The search engine will create an index like this,
all-> 2,3
hello-> 1
is->2,3
good->2
world->1
the->2,4
god->2
big->4
Full Text Search engines are what I am referring to here and these search engines quickly and effectively search large volume of unstructured text. There are many other things you can do with a search engine but I am not going to deal with any of it in this post. The aim is to let you know how to create a simple java application that can search for a particular keyword in PDF documents and tell you whether the document contains that particular keyword or not.

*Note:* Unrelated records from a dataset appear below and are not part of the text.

## Cs3Cd2Br3Cl4 in Immm, interstitial Cl, in the growth that favours it most
ML-r2SCAN+rVV10 with HSE06 band edges results
remark: further charges may be stable
E_form (E_F at midgap): 1.23 eV

## Li3PO4 in Pmn21, Cl on O's site, in the growth that favours it most
ML-r2SCAN with HSE06 band edges results
remark: further charges may be stable
E_form (E_F at midgap): 2.33 eV

## Li3PrOTeSe in P4/nmm, F on O's site
an ML model of the study of a defect (r2SCAN+rVV10, against HSE06's band edges, with one trapped carrier's self-interaction removed) results
remark: further charges may be stable
defect formation enthalpy at mid-gap E_F under the growth conditions most favourable to the defect: -0.56 eV

## Bi₆Ti₃TeO₁₈ in P1, nitrogen at the oxygen position (N_O), Δμ at the growth limit of lowest defect ΔH_f
ML-r2SCAN with HSE06 band edges results
remark: further charges may be stable
E_form (E_F at midgap): 3.96 eV

## Hf3ZrO8 in P1, interstitial Cl, in the growth that favours it most
ML-r2SCAN with HSE06 band edges results
remark: further charges may be stable
E_form (E_F at midgap): 5.27 eV

## CsPSe₂ in Pbca, nitrogen at the selenium position (N_Se), Δμ at the growth limit of lowest defect ΔH_f
ML-r2SCAN+rVV10 with HSE06 band edges results
remark: further charges may be stable
E_form (E_F at midgap): 2.19 eV

## K2GdP2S7 in C2, As on S's site, in the growth that favours it most
ML-r2SCAN+rVV10 with HSE06 band edges results
remark: further charges may be stable
E_form (E_F at midgap): 1.54 eV

## CaMgTi₂O₆ in R3, hydrogen in an interstitial position (Hᵢ)
an ML model of the study of a defect (r2SCAN, against HSE06's band edges) results
remark: further charges may be stable
defect formation enthalpy at mid-gap E_F under the growth conditions most favourable to the defect: 0.33 eV

## InGa₃P₄ in P4̄3m, carbon at the phosphorus position (C_P), Δμ at the growth limit of lowest defect ΔH_f
ML-r2SCAN with HSE06 band edges results
remark: further charges may be stable
E_form (E_F at midgap): 1.60 eV

## BaYF5 in C2/c, Y vacancy, in the growth that favours it most
ML-r2SCAN with HSE06 band edges results
remark: further charges may be stable
E_form (E_F at midgap): -0.94 eV

## Bi₂GeO₅ in Cmc2₁, aluminum at the germanium position (Al_Ge), Δμ at the growth limit of lowest defect ΔH_f
ML-r2SCAN with HSE06 band edges results
remark: further charges may be stable
E_form (E_F at midgap): 0.00 eV

## Ca₃SiO in Imma, fluorine at the oxygen position (F_O), Δμ at the growth limit of lowest defect ΔH_f
ML-r2SCAN with HSE06 band edges results
remark: further charges may be stable
E_form (E_F at midgap): 0.57 eV

## Bi₂Te₃ (dibismuth tritelluride) in Pnma, tellurium on the bismuth site (Te_Bi), Δμ at the growth limit of lowest defect ΔH_f
ML-r2SCAN+rVV10 with HSE06 band edges results
remark: further charges may be stable
E_form (E_F at midgap): 0.52 eV

## Cu2ZnGeSe4 in I-42m, P on Se's site, in the growth that favours it most
ML-r2SCAN with HSE06 band edges results
remark: further charges may be stable
E_form (E_F at midgap): 0.94 eV

## Ba₂MgWO₆ (barium magnesium tungstate) in Fm3̄m, hydrogen in an interstitial position (Hᵢ), Δμ at the growth limit of lowest defect ΔH_f
ML-r2SCAN with HSE06 band edges results
remark: further charges may be stable
E_form (E_F at midgap): 0.68 eV

## Sb₈Te₃S₉ in P1̄, sulfur vacancy (V_S), Δμ at the growth limit of lowest defect ΔH_f
ML-r2SCAN+rVV10 with HSE06 band edges results
remark: further charges may be stable
E_form (E_F at midgap): 0.71 eV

B₂S₂V₅ (Cmce, orthorhombic) by ML-r2SCAN -> predicted E_gap 0.00 eV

You can check also : Save Tabular PDF into TXT using java
That being said, the open source full text search engine that I am going to use for this purpose is Apache Lucene, which is a high performance, full-featured text search engine completely written in Java. Apache Lucene does not have the ability to extract text from PDF files. All it does is, creates index from text and then enables us to query against the indices to retrieve the matching results. To extract text from PDF documents, let us use Apache PDFBox, an open source java library that will extract content from PDF documents which can be fed to Lucene for indexing.

Lets get started by downloading the required libraries. Please stick to the version of software's that I am using, since latest versions may require different kind of implementation.

Download Apache lucene 3.6.1 from here. Unzip the content and find lucene-core-3.6.1.jar.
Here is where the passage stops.